The answer should be a single number: how many lines of the entries below hold the word "axes".

┄┄┄┄┄┄┄┄┄┄

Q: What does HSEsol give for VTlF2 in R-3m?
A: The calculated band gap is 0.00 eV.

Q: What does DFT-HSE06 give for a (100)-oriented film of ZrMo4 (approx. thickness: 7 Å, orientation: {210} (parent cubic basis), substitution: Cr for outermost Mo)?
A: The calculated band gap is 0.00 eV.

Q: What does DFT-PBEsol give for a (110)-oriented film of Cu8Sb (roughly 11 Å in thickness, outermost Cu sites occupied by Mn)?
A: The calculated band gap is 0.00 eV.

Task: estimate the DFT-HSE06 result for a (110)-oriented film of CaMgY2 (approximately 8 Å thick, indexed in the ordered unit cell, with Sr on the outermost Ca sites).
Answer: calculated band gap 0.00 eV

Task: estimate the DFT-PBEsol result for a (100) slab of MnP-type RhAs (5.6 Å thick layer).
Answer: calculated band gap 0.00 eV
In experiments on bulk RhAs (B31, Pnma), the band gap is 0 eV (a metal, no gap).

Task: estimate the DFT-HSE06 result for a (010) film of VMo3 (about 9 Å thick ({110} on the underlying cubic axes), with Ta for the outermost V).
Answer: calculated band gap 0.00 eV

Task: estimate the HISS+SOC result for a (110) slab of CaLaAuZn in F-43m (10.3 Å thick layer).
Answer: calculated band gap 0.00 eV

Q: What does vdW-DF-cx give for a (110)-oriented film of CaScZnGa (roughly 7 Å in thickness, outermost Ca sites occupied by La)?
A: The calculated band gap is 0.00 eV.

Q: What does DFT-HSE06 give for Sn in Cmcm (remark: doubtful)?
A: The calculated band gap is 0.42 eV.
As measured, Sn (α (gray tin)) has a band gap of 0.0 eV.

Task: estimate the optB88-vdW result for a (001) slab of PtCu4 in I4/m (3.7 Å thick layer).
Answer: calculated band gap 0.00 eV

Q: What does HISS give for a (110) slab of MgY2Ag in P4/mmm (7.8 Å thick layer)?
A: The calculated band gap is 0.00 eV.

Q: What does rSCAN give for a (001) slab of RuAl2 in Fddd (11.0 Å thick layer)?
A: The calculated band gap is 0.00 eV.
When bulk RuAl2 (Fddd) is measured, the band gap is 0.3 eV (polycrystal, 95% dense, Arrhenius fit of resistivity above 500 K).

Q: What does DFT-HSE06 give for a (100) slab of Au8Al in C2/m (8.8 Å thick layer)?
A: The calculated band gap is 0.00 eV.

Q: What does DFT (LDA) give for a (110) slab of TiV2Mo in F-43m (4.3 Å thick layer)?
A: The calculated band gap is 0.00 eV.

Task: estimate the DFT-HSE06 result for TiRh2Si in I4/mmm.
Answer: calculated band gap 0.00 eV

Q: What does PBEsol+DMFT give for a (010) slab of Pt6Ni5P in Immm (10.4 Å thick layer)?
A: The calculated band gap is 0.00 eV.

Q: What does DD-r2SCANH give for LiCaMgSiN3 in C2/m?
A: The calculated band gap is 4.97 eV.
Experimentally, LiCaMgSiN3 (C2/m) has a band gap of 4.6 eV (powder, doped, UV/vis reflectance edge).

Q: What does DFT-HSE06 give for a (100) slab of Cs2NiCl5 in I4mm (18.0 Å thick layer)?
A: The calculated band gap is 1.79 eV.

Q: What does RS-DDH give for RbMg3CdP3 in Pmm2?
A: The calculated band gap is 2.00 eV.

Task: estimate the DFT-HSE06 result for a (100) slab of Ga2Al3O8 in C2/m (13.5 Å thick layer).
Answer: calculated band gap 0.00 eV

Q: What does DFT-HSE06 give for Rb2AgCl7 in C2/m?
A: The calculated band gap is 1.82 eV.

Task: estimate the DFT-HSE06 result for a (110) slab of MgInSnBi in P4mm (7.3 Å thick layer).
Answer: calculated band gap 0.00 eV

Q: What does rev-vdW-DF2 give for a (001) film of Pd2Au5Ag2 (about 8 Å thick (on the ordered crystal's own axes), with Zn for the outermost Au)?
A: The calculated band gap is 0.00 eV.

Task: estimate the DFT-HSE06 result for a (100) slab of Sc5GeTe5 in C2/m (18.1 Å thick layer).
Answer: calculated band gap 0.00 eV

┄┄┄┄┄┄┄┄┄┄

## EXERCISE RESPONSE
2